[fla-left] [news] Study: States Without Death Penalty Have LowerHomicide...

Carrol Cox cbcox at ilstu.edu
Mon Sep 25 10:22:27 PDT 2000


JKSCHW at aol.com wrote:


> When you can't rule out the
> hypothesis that death penalty laws are passed in
> response to a high murder rate, rather than vice
> versa, then you don't even know what the model you're
> testing is, and it's utterly irresponsible to pretend
> that the numbers you're using say anything
> interesting.

The main arguments against the death penalty is the formalizing of death and its deliberate use for repressive purposes (for example, as a "card" in plea bargaining and in corrupting potential witnesses) ("machinery of death" as some Supreme Court justice put it), and that core argument should not be weakened by dependence on challengeable empirical evidence.

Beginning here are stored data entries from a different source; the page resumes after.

Mo 7.224 7.507 10.969
Mo 10.113 7.507 10.969
Mo -5.779 10.008 10.968
Mo -2.89 10.01 10.968
Mo 0 10.011 10.969
Mo 2.89 10.011 10.969
Mo 5.778 10.009 10.968
Mo 8.668 10.009 10.971
Mo -7.22 12.507 10.976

Someplace Thoreau remarks apropos of the weakness of examples as evidence that nevertheless a trout in the milk can gives one pause to think. Some years ago I came across the random little factoid that in Louisiana the murder rate went up for about six months after each execution. (Probably executions are coming fast enough now to blur such differences.) It is not evidence (and certainly not proof) of anything, but it should perhaps cause death-penalty advocates to pause and think.